1) That capital investment doesn’t go away — our PV system will still be on our house, and operating pretty well despite some very gradual diminishment of output, after my currently 58-yr-old bod is in the ground; yes, the warranty on our (used) Solarexes only runs for 20 years and they’ve already got 6 years of use, but after 14 years, the little Solarex PV panel I bought after traveling with Greenpeace’ 1994 Cyrus (16-wheeler outfitted with a 140 sq. ft. solar array) tour is still putting out almost exactly the same amount of power it did the first day I set it up on the CA hillside where we then lived, to run my old laptop. — In the meantime, should we sell our place, we’ll get all that capital back (and maybe a bit more).

And here in MN, anyway, I _cannot be taxed_ on the appreciation in my home’s value that comes with installing a solar system.

Problem: According to the solar power text above, what device was the little Solarex PV panel first set up to run?

Data extract:

[HSE06+D3(BJ)] Mo2ReSSe5 (Cm), -2.4% biaxial strain in the (001) plane, other dimensions held: DOS within ~0.2 eV of EF = 0.260 states/eV per atom, strain energy Es = 15.78 meV per atom, mean biaxial stress (tension positive) = -6.321 GPa
[HSE] Sc3Zn2Ga (P-3m1), +1.6% biaxial strain in the (0001) plane, other dimensions held: DOS within ~0.2 eV of EF = 0.511 states/eV per atom, strain energy Es = 6.469 meV per atom, mean biaxial stress (tension positive) = 3.202 GPa
[GGA-PBEsol] Ru3Al5 (P4mm): C33 = 192.5 GPa, C44 = 74.14 GPa, polycrystalline Poisson's ratio ν (Hill average) = 0.252, longitudinal wave speed cL in a polycrystal = 6.244 km/s, transverse elastic wave velocity in the polycrystal = 3.596 km/s, Debye temperature derived from elastic moduli = 486.0 K
[HSE] BaO6SnW (P312): theoretical band gap Eg = 3.92 eV
[optPBE-vdW] AlLi2Pd (F-43m), lattice fixed to that of Li2AgAl: DOS within ~0.2 eV of EF = 0.408 states/eV per atom, ⟨vF⟩ = 7.950 10⁵ m/s, unscreened plasma energy averaged over polarisation directions = 6.865 eV, direction-averaged ρλ = 9.049 10⁻¹⁶ Ω m²
[HSE] PtB (P63/mmc): heat of formation = 0.01 eV/atom
[HSE12] ordered Ta1.5Nb0.5W (P4/mmm) (remark: without LO-TO splitting): ω_max(Γ) = 206 cm⁻¹
[rVV10] S3Se3SnW2 (Cm), biaxial ε∥ = -0.8%, (001) plane: lowest Γ-point phonon frequency excluding acoustic modes (imaginary reported as negative) = 43.51 cm⁻¹
[HSE] AlGaIn2Se6 (P1): heat of formation = -0.75 eV/atom
[TPSS] CSi11 (P-4m2): DOS within ~0.4 eV of EF = 0.053 states/eV per atom
[HISS+SOC] AsTe2Y3 (P-3m1), biaxial ε∥ = +1.5%, (0001) plane: volume = 27.8 Å3/atom
[vdW-DF3-opt2] CuRhZr4 (P4/mmm): volume = 19.1 Å3/atom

DFT results

the study of a defect (r²SCAN, along one configuration coordinate) gives calcium incorporated on the yttrium sublattice in orthorhombic YF3 a defect luminescence FWHM at 300 K of 1.01 eV and a Huang-Rhys factor of the defect of 49.1.
the study of a defect (r²SCAN, along one configuration coordinate) predicts that iron incorporated on the copper sublattice in Cu2 Ge1 S2 Te1 (#44) has a defect luminescence FWHM at 300 K of 0.20 eV and a Huang-Rhys factor of the defect of 5.1.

Computed values

Formula	Symmetry	Case	Functional	Remark	Result
Cd8STe7	Amm2	-	HSE06	-	calculated widest gap near the Fermi level 1.385 eV; calculated gap between filled and empty levels 1.385 eV
YRu3AlSn	P-6m2	-	r2SCAN	-	lattice constant a 5.582 Å; lattice constant c 4.034 Å
monoclinic GaMgCa₆	#12	substitutional lithium impurity at the gallium site (Li(Ga)), 1 in every 4 substituted	HSE06	-	density of states within about 0.4 eV of the Fermi level 0.703 states/eV per atom
monoclinic HfCs₂Cl₄Br₂	#12	-	PBEsol	doubtful	mean electron mass 1.87 m_e
monoclinic Cd₅MgTe₆	#3	substitutional zinc impurity at the cadmium site (Zn(Cd)) (site 3 of 3), 1 in every 10 substituted	r2SCAN	-	substitution energy 0.1 eV
CuGd	-	film with its surfaces parallel to the (110) planes, roughly 12 Å in thickness, outermost Cu sites occupied by Mg	HSE06	-	net moment 3.8 μB/atom
Y2IrSi	Amm2	(010) surface, 4.1 Å film	HSE06	-	work function 2.9 eV
monoclinic GaCoZr₂	#11	(010) surface, 3.7 Å thick layer	LDA	-	work function 3.8 eV
RhNiCu6	P4/mmm	neutral Cu vacancy (next to 8 Cu and 4 Ni), 32-atom cell	GAM	-	density of states within about 0.4 eV of the Fermi level 0.797 states/eV per atom
monoclinic Pb₇S₄Se₃	#12	substitutional phosphorus impurity at the selenium site (P(Se)) (site 2 of 2), 1 in every 9 substituted	r2SCAN	-	substitution energy 2.0 eV
InGa2N2As	Imm2	(100) surface, 6.9 Å film	HSE06	doubtful	calculated smallest direct gap 0.298 eV
triclinic In₄P₃Sb	#1	substitutional lead impurity at the indium site (Pb(In)) (site 1 of 8), 1 in every 16 substituted	HSE06	-	calculated gap between filled and empty levels 0.000 eV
Simulation summary

1. Na2Ag2Br3Cl (space group P4/mmm): r2SCAN formation energy per atom -1.18 eV per atom
2. Ba$_{8}$Zr$_{3}$O$_{14}$ (barium zirconium oxide) (space group P2/c, monoclinic): r2SCAN formation energy per atom -3.25 eV per atom
3. ZrVO$_{3}$(PO$_{4}$) (space group P$\bar{3}$, trigonal): PBEsol formation energy per atom -2.72 eV per atom
4. CaHg2TiF6 (space group Fm-3m): r2SCAN+rVV10 formation energy per atom -2.98 eV per atom
5. Pt-Ga-Al compound PtGaAl (space group F$\bar{4}$3m, cubic): r2SCAN formation energy per atom -0.81 eV per atom
6. MoSe2O7 (space group P1): r2SCAN+rVV10 formation energy per atom -1.24 eV per atom
7. HfGePo (space group P4/nmm, tetragonal): rev-vdW-DF2 formation energy per atom -0.51 eV per atom
8. BeHfF$_{6}$ (beryllium hafnium fluoride) (space group P1, triclinic): rev-vdW-DF2 formation energy per atom -3.63 eV per atom
9. Ti$_{2}$Hg$_{2}$C (titanium mercury carbide) (space group P$\bar{3}$m1, trigonal): PBEsol formation energy per atom -0.57 eV per atom
10. PbGa2Br4 (space group Cmmm): r2SCAN+rVV10 formation energy per atom -0.69 eV per atom
11. YAlSi (space group Cmcm): r2SCAN formation energy per atom -0.67 eV per atom
12. thallium bismuth ditelluride (space group R$\bar{3}$m, rhombohedral): r2SCAN+rVV10 formation energy per atom -0.35 eV per atom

Formula & Symmetry & Method & V/N [Å³ per atom] & measured \\
\hline
orthorhombic CaYNi2Ge4 & Amm2 & r²SCAN & 17.9 & - \\
tetragonal Ba8Bi5I & I-4 & r2SCAN+rVV10 & 42.7 & - \\
monoclinic CuNiI4 & C2 & r2SCAN+U+rVV10 & 32.6 & - \\
monoclinic SrCa8Ag2 & C2/m & r²SCAN & 38.5 & - \\
tetragonal MgZrCr & P4/nmm & r²SCAN & 19.7 & - \\
orthorhombic zirconium diantimonide & Pnnm & r²SCAN & 24.8 & volume = 24.13 Å³/atom (diffraction) \\
monoclinic La3Al2Ge4 & C2/m & r²SCAN & 23.8 & - \\
CuSnBi & F-43m & r²SCAN & 24.3 & - \\
Ba2Zn15In2 & R-3m & r²SCAN & 18.4 & - \\
hexagonal Mg3PdCu2In3 & P-62m & r²SCAN & 18.2 & - \\
tetragonal EuPd2Sn2 & P4/nmm & r²SCAN & 22.7 & - \\
orthorhombic Ca3Pt4Zn4 & Immm & r²SCAN & 19.0 & - \\
hexagonal YbPt3Ga2 & P6/mmm & r²SCAN & 17.6 & - \\
C10H5ClO3 & P-1 & r2SCAN+rVV10 & 10.6 & volume = 10.99 Å³/atom (100 K, diffraction) \\
tetragonal Rh4Pd5Si4 & I4/m & r²SCAN & 13.8 & - \\
SrCu(CO3)2 & P-1 & r2SCAN+U & 11.8 & - \\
Computed values

| crystal | space group | functional | calculated smallest direct gap [eV] |
|---|---|---|---|
| WSeTe | P3m1 | SCAN | 0.624 |
| CdZn3SeSTe2 | Cm | PBE0 | 2.204 |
Calculated properties

- Pd₄V₅W₃ (I4mm, #107), I4mm order with 33% unlike pairs: hybrid DFT (HSE06) (remark: doubtful: it includes the strain energy of another functional's geometry) relative energy taking the I4mm atomic ordering with 50% unlike-species pairs as zero -23.71 meV/atom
DFT results

Ge₃Ti₄W in I4/mcm, no. 140 by r2SCAN+SOC => density of electronic states g(E) within roughly 0.4 eV on either side of the Fermi level 0.671 states/eV per atom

Calculated properties

With SevenNet-l3i5 (machine-learned potential), we obtain for Tm2O2Se (P-3m1) an E_form of -3.15 eV atom⁻¹.

With PBEsol, we obtain for LuAgCuAl (F-43m, no. 216) an E_form of -0.32 eV atom⁻¹.

With MS-PBEl, we obtain for YPd2Al (P63/mmc) an E_form of -1.00 eV atom⁻¹.

With PET-OMat-S (machine-learned potential), we obtain for Ti5Ir3Ga2 (P3m1) an E_form of -0.35 eV atom⁻¹.

Calculations on Cu6MgGe (P4/mmm, no. 123) with PBEsol yield an E_form of -0.03 eV atom⁻¹.

Calculations on Ta6CuP2 (P-62m, no. 189) with r2SCAN yield an E_form of -0.39 eV atom⁻¹.

With r2SCAN-L, we obtain for ordered Hg0.2Cd0.8S0.4Te0.6 (R3m, no. 160) (remark: doubtful: it includes the strain energy of another functional's geometry) an E_form of -0.50 eV atom⁻¹.

With MACE-MPA-0 (machine-learned potential), we obtain for TiAuAg (I4mm, no. 107) an E_form of -0.22 eV atom⁻¹.

Calculations on Mo2VTe6 (C2/m) with TM (remark: doubtful: it includes the strain energy of another functional's geometry) yield an E_form of -0.30 eV atom⁻¹.

Calculations on Y3Ni2AgAl3 (P-62m, no. 189) with r2SCAN yield an E_form of -0.52 eV atom⁻¹.

With LDA, we obtain for Cs2TlBr3 (Immm, no. 71) (remark: doubtful: it includes the strain energy of another functional's geometry) an E_form of -1.62 eV atom⁻¹.

With r2SCAN, we obtain for K2TaBiSe6 (R3, no. 146) (remark: doubtful: the cells may differ in a second way, such as a distortion that only some of them made, so their differences needn't come from the stated change) an E_form of -0.69 eV atom⁻¹.

Calculations on Ca2Ni3 (P-3m1, no. 164) with HSE06 yield an E_form of -0.03 eV atom⁻¹.

Calculations on C8O4S2 (Pnnm, no. 58) with r2SCAN+D3(BJ) yield an E_form of -0.13 eV atom⁻¹.

Calculations on Hf2Ir2Co2SnAl (P-4m2, no. 115) with PET-OMat-S (machine-learned potential) yield an E_form of -0.65 eV atom⁻¹.

With vdW-DF-cx, we obtain for ordered W0.5Mo0.5Se0.5Te1.5 (P3m1, no. 156) an E_form of -0.24 eV atom⁻¹.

Task response: It was set up to run the writer's old laptop.